(Exercise prompt)
For each line below that holds the word "thallium", make a copy.
[Opening Data under study section]
| Formula | Space group | lab value | Functional | Remark | Result |
|---|---|---|---|---|---|
| TbMnO3 | Pnma | a = 5.856, b = 7.401, c = 5.302 Å (diffraction, on the paper's own axes) | AM05 | - | a 5.829 angstrom; unit-cell edge length b 7.303 angstrom; lattice constant c 5.214 angstrom |
| B1 lithium chloride | - | a = 5.13 Å (rock-salt (B1), 298 K) | DFT (PBE) | - | a 5.154 angstrom |
| RbOs2O6 β-pyrochlore | - | a = 10.12 Å (beta-pyrochlore) | rev-vdW-DF2 | - | a 10.159 angstrom |
| La3S4 | I-43d | a = 8.73 Å | optB88-vdW | - | a 8.742 angstrom |
| chalcopyrite copper aluminum ditelluride | - | a = 5.96, c = 11.77 Å (chalcopyrite, 298 K) | B3LYP | - | a 6.176 angstrom; lattice constant c 12.178 angstrom |
| cubic Laves phase lanthanum dialuminide | - | a = 8.149 Å (powder XRD) | r2SCANh | - | a 8.126 angstrom |
| mullite-type Bi2Ga4O9 | - | a = 7.46, b = 8.058, c = 5.747 Å (293 K, diffraction, on the paper's own axes) | vdW-DF3-opt2 | - | a 7.944 angstrom; unit-cell edge length b 8.384 angstrom; lattice constant c 5.954 angstrom |
| antifluorite lithium selenide | - | a = 6.01 Å (cF12) | r2SCAN+rVV10 | - | a 5.962 angstrom |
| Tl6SeI4 (thallium selenoiodide) | P4/mnc | a = 9.18, c = 9.68 Å | AM05 | - | a 9.344 angstrom; lattice constant c 9.798 angstrom |
| Fe3Al | Fm-3m | a = 5.78 Å (DO3, given for 25-35 at.% Al) | BLYP | - | a 5.807 angstrom |
| EuO (europium monoxide) | Fm-3m | a = 5.14 Å (NaCl type, 298 K) | BLYP | - | a 5.143 angstrom |
| Ti2CS MAX phase | - | a = 3.21, c = 11.2 Å (hexagonal) | revTPSS | - | a 3.186 angstrom; lattice constant c 11.230 angstrom |
| CeOs4P12 | Im-3 | a = 8.063 Å (filled skutterudite, LaFe4P12 type) | optB86b-vdW | - | a 8.103 angstrom |
| MoI2 (molybdenum diiodide) | Cmce | a = 15.803, b = 12.562, c = 12.562 Å (diffraction, on the paper's own axes) | DFT (PBEsol) | - | a 16.227 angstrom; unit-cell edge length b 12.547 angstrom; lattice constant c 12.537 angstrom |
| AlSb (aluminum antimonide) | - | a = 6.142 Å (zincblende, 298 K) | rVV10 | - | a 6.250 angstrom |
| AuCu3-type YPt3 | - | a = 4.076 Å | DFT (PBE) | - | a 4.123 angstrom |
| hexagonal MnPtGa | - | a = 4.334, c = 5.583 Å (single crystal, 300 K, single-crystal X-ray diffraction) | BLYP | - | a 4.398 angstrom; lattice constant c 5.741 angstrom |
| MnI2 (manganese iodide) | P-3m1 | a = 4.16 Å | revPBE | it relaxed far from the starting structure | a 4.220 angstrom; lattice constant c 9.467 angstrom |
| full-Heusler Pd2MnSn | - | a = 6.38 Å (L21, 298 K) | LAK | - | a 6.532 angstrom |
| m-lanthanum niobate | - | a = 5.558, b = 11.529, c = 5.201 Å (monoclinic fergusonite, 300 K, I2/a setting, powder XRD, on the paper's own axes) | PBE0 | - | a 7.384 angstrom; unit-cell edge length b 11.560 angstrom; lattice constant c 5.228 angstrom; unit cell parameter beta 131.56 ° |
| antifluorite lithium oxide | - | a = 4.623 Å (diffraction) | HSE06+D3 | - | a 4.457 angstrom |
| rocksalt zirconium nitride | Fm-3m | a = 4.577 Å (fcc) | optB88-vdW | - | a 4.595 angstrom |
| BaHgSe2 | Pmc2_1 | a = 4.358, b = 14.881, c = 7.59 Å (153 K, diffraction, on the paper's own axes) | AM05 | - | a 4.382 angstrom; unit-cell edge length b 14.845 angstrom; lattice constant c 7.599 angstrom |
| polydymite (trinickel tetrasulfide) | - | a = 9.489 Å (powder, X-ray diffractometer) | DFT-LDA | - | a 9.221 angstrom |
| TlBiS2 (thallium bismuth sulfide) | R-3m | a = 4.1, c = 21.9 Å (x-ray diffraction) | HSE06+D3 | - | a 4.048 angstrom; lattice constant c 21.854 angstrom |
| TiRh | P4/mmm | a = 2.988, c = 3.35 Å (diffraction) | DFT (PBEsol) | - | a 2.923 angstrom; lattice constant c 3.378 angstrom |
| rock-salt YbSe | Fm-3m | a = 5.933 Å (B1) | DFT (r2SCAN) | - | a 5.823 angstrom |
| rocksalt rubidium bromide | - | a = 6.85 Å | DFT (r2SCAN) | - | a 6.940 angstrom |
| UAs2 (uranium diarsenide) | P4/nmm | a = 3.954, c = 8.116 Å (Cu2Sb type (C38), X-ray powder diffraction) | MS2 | - | a 3.929 angstrom; lattice constant c 7.970 angstrom |
| chalcopyrite manganese germanium diarsenide | - | - | vdW-DF-cx | - | a 5.761 angstrom; lattice constant c 10.946 angstrom |
| double perovskite Ba2CoWO6 | - | a = 8.103 Å (diffraction) | r2SCAN+D3 | - | a 8.078 angstrom |
| Na2Zn3(SeO3)4 | C2/c | - | DFT (r2SCAN) | - | a 12.173 angstrom; unit-cell edge length b 6.711 angstrom; lattice constant c 14.563 angstrom; unit cell parameter beta 90.28 ° |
[Closing Data under study section]
(Expected answer)
| Tl6SeI4 (thallium selenoiodide) | P4/mnc | a = 9.18, c = 9.68 Å | AM05 | - | a 9.344 angstrom; lattice constant c 9.798 angstrom |
| TlBiS2 (thallium bismuth sulfide) | R-3m | a = 4.1, c = 21.9 Å (x-ray diffraction) | HSE06+D3 | - | a 4.048 angstrom; lattice constant c 21.854 angstrom |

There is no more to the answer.